Why Convience Stores, Fast Foods and Supermarkets Sell Soda Water as "Pop"

My early years saw me as a manager of a small convenience and gas station store. I got used to the terminology  of "lost leaders" Gross profit margins and marketing stimulus. The whole concept is based on your inventory and how it contributes to profitability. Today's aircraft are much like that convenience store. Buy a large Slurpee for $1.99 and get a free Hot dog. At first I didn't understand the salesmanship in that lost leader (Slurpee/Dog Deal) drives the aviation industry. Configuration is simply packaging appeal. JetStar fills its seats like popcorn with 335 seats on one 787-8. Then ANA orders  46 business seats of Slurpee's with its 112 Vienna sausage tins back in economy for its marketing scheme. Before you let loose of your cookies and milk, via a nose/food transfusion. I got into my convenience store 101 mode and came up with a Tokyo to Frankfurt or Slurpee and sausage route.

The Slurpee is only crushed ice with a flavoring of syrup squirted on top, making a drink selling for $1.99. As store manager, I read those labels coming off the delivery truck seeing what is contributing to the stores gross product margin. Those slurpees' came in at an astounding .18 cent cost factor, selling for a 1.99 per cup during a hot day crises, that's what it made the store money. Those lousy Vienna sausages in a tin were sold for a 1.99 and made the store only 18% profit margin or 36 cents on a two dollar purchase.  The Slurpee made the store $1.61 shoving out those drinks that cost the store only 38 cents on the drink.

Let us take 112 Vienna sausages to Frankfurt as well, analyzing what those 112 seats will do?


*That $1,000 seat (sausage tin) will buy a lot of things on this flight.

787 full tank of trip fuel (Trip Fuel amount necessary for the route, payload weight, conditions)

  • Crew cost up to the business class.
  • Ground crew and airport fees.
  • Overhead cost from the flight. (Fixed on each flight)
  • Maintenance allocation of cost for each flight.
  • All Other Incidental costs I am not aware of:
*(The bullet points is what it will buy for the airline as a lost leader seat)

Total revenue pool from ANA's Economy Sausages. 112 * 1,000 tickets = $112,000 Revenue with a Profit margin of 18 % or 91, 820 in cost allocation from Economy.

Business Class ANA: The Slurpee's 46 Revenue seats of $1,800 =$82,000 ttl and a cost 18% = 14,760.

Gross profit Slurpee dollars at 82%= 62,240
Gross profit Vienna Sausage Dollars= 20,160

Total flight Gross Profit Dollars= $82,400 receiving $194,000 in revenue.

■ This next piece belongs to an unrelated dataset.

ML-r²SCAN predicts that Ba16 La7 Pd31 Y7 in Imma, orthorhombic has a ΔE_f of -0.70 eV per atom.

ANA 46 seats are the Slurpee's purchased at the convenience store, and the Vienna sausages are just impulsive grocery purchases. Jet Star philosophical business strategy is to fit as much sausages into  its 787-8, and make money in a mono blend seating regimen for profit. Configuration in the variable item to make money as the 787  is the constant (C) in this formulation. Ability for Variable configurations maximize the profit margin in a more robust market for business travelers, than a market just for people moving on vacations or visits to friends around the world. ANA penchant for a "heavy" configuration for its passengers (whales) allows everybody else to hang out on these flights just like in Las Vegas. Casinos can afford tourist because of the "whales" on the floor.

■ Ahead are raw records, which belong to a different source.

Learned estimates of DFT results for known or invented materials.

Task: estimate the ML-r2SCAN+rVV10 result for the monoclinic ZrS₃(001)/tetragonal PbTiO₃(100) interface (remark: this method failed a lab check).
Answer: work of interfacial separation 0.44 J/m^2

Q: What does ML-r2SCAN+rVV10 give for the cubic LuMg(111)/β-Co(111) interface (remark: this method failed a lab check)?
A: The work of interfacial separation is 3.28 J/m^2.

Task: estimate the ML-r2SCAN+rVV10 result for the orthorhombic YGe(111)/tetragonal BaTe₂(100) interface (remark: this method failed a lab check).
Answer: work of interfacial separation 1.15 J/m^2

Task: estimate the ML-r2SCAN+rVV10 result for Pnma Pd3B(001) on Im-3m W(110), fit 3 (remark: this method failed a lab check).
Answer: work of interfacial separation 4.46 J/m^2

Q: What does ML-r2SCAN+rVV10 give for the cubic BaNbO₃(110)/body-centered cubic Ta(111) interface (remark: this method failed a lab check)?
A: The work of interfacial separation is 2.33 J/m^2.

Q: What does ML-r2SCAN+rVV10 give for the cubic NaBr(100)/orthorhombic TiGe₂(111) interface (remark: this method failed a lab check)?
A: The work of interfacial separation is 0.31 J/m^2.

Task: estimate the ML-r2SCAN+rVV10 result for the hexagonal PdTe(10-10)/cubic HfN(100) interface, lattice match 2 (remark: this method failed a lab check).
Answer: work of interfacial separation 1.81 J/m^2

Task: estimate the ML-r2SCAN+rVV10 result for the orthorhombic La₃TaO₇(110)/orthorhombic Bi₂S₃(100) interface (remark: this method failed a lab check).
Answer: work of interfacial separation 0.72 J/m^2

Q: What does ML-r2SCAN+rVV10 give for the body-centered cubic W(110)/rhombohedral Sr₃P₂O₈(01-12) interface (remark: this method failed a lab check)?
A: The work of interfacial separation is 0.96 J/m^2.

Task: estimate the ML-r2SCAN+rVV10 result for the rhombohedral ScCl₃(0001)/rhombohedral CuAlO₂(01-12) interface (remark: this method failed a lab check).
Answer: work of interfacial separation 0.30 J/m^2

Task: estimate the ML-r2SCAN+rVV10 result for the cubic Li₂S(110)/tetragonal CaMoO₄(112) interface (remark: this method failed a lab check).
Answer: work of interfacial separation 0.82 J/m^2

Task: estimate the ML-r2SCAN+rVV10 result for the tetragonal NbRu(101)/orthorhombic PtGe₂(110) interface, lattice match 2 (remark: this method failed a lab check).
Answer: work of interfacial separation 2.95 J/m^2

Task: estimate the ML-r2SCAN+rVV10 result for Fm-3m PbSe(110) on P-62m CaAgAs(10-10) (remark: this method failed a lab check).
Answer: work of interfacial separation 1.18 J/m^2

Task: estimate the ML-r2SCAN+rVV10 result for R-3m KNdTe2(10-14) on Cc Cu2SiSe3(010) (remark: this method failed a lab check).
Answer: work of interfacial separation 0.45 J/m^2

Q: What does ML-r2SCAN+rVV10 give for Immm LiC(011) on I4/mmm Ba2PbO4(001) (remark: this method failed a lab check)?
A: The work of interfacial separation is 0.85 J/m^2.

Task: estimate the ML-r2SCAN+rVV10 result for the orthorhombic Ge₂ON₂(100)/antifluorite Ir₂P(111) interface (remark: this method failed a lab check).
Answer: work of interfacial separation 2.44 J/m^2

Task: estimate the ML-r2SCAN+rVV10 result for the monoclinic Pt₅Se₄(001)/matlockite-type NdOCl(001) interface (remark: this method failed a lab check).
Answer: work of interfacial separation 0.37 J/m^2

Task: estimate the ML-r2SCAN+rVV10 result for the pyrite-type PdAs₂(100)/tetragonal Mn₂Au(001) interface (remark: this method failed a lab check).
Answer: work of interfacial separation 2.49 J/m^2

Task: estimate the ML-r2SCAN+rVV10 result for the cubic MgPd(110)/orthorhombic BiInO₃(110) interface (remark: this method failed a lab check).
Answer: work of interfacial separation 1.65 J/m^2

Q: What does ML-r2SCAN+rVV10 give for Ibam Ba2ZnAs2(010) on Fm-3m MgS(100) (remark: this method failed a lab check)?
A: The work of interfacial separation is 0.50 J/m^2.

Q: What does ML-r2SCAN+rVV10 give for I4/mcm TiSb2(101) on R3m GeTe(11-20) (remark: this method failed a lab check)?
A: The work of interfacial separation is 0.91 J/m^2.

Q: What does ML-r2SCAN+rVV10 give for R-3m Sr3P2O8(0001) on P63/mmc Ru(0001) (remark: this method failed a lab check)?
A: The work of interfacial separation is 0.84 J/m^2.

Q: What does ML-r2SCAN+rVV10 give for Pnma CoB(001) on I4/mcm Co2B(110) (remark: this method failed a lab check)?
A: The work of interfacial separation is 5.27 J/m^2.

Q: What does ML-r2SCAN+rVV10 give for the cubic GaP(110)/A15 Nb₃Au(100) interface (remark: this method failed a lab check)?
A: The work of interfacial separation is 2.77 J/m^2.

Task: estimate the ML-r2SCAN+rVV10 result for Fm-3m Ag(100) on Fm-3m La(100) (remark: this method failed a lab check).
Answer: work of interfacial separation 1.97 J/m^2

Task: estimate the ML-r2SCAN+rVV10 result for the hexagonal Sc₂O₂S(0001)/trigonal SrSb₂O₆(10-11) interface (remark: this method failed a lab check).
Answer: work of interfacial separation 1.19 J/m^2

Task: estimate the ML-r2SCAN+rVV10 result for Fm-3m Al(100) on P4/mmm TlAlF4(001) (remark: this method failed a lab check).
Answer: work of interfacial separation 0.24 J/m^2

Task: estimate the ML-r2SCAN+rVV10 result for Cmmm Nb5B6(010) on I4/mmm La2O2Te(103) (remark: this method failed a lab check).
Answer: work of interfacial separation 1.79 J/m^2

Q: What does ML-r2SCAN+rVV10 give for the H-phase Ti₂AlN(0001)/palmierite-type Ba₃V₂O₈(0001) interface (remark: this method failed a lab check)?
A: The work of interfacial separation is 1.13 J/m^2.

Q: What does ML-r2SCAN+rVV10 give for Cmcm NiB(010) on R3m InSe(0001) (remark: this method failed a lab check)?
A: The work of interfacial separation is 0.47 J/m^2.

Q: What does ML-r2SCAN+rVV10 give for the B1 ThSe(100)/cubic ZnGa₂O₄(100) interface (remark: this method failed a lab check)?
A: The work of interfacial separation is 2.80 J/m^2.

Q: What does ML-r2SCAN+rVV10 give for the orthorhombic WTe₂(001)/tetragonal BaTe₃(100) interface (remark: this method failed a lab check)?
A: The work of interfacial separation is 0.20 J/m^2.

This brings me to a conclusion, All 787's are ordered up for company variables and business strategy depending on the 787 configuration. All 787's provide a foundation that is a constant in this formula even with the headwinds. The question before customers (airlines) is not what can the 787 do for you, since you already know that a constant has been defined, but how many Slurpee's or Vienna Sausages  do you want on your aircraft?

Next time you get a coupon at McDonalds hamburger stand that invites you to buy an extra large drink for $2.49 with a free quarter pound cheese burger. The $2.49 spent buys both and becomes a lost leader until you want fries with that! The "that" part becomes pure profit.

A very rough interpretation of general and basic costs and revenue relationships, but this illustration helps visualize why ANA went with its mix of seating on long haul flights and why Jet Star stayed with "the sausage is -in-the-can", business.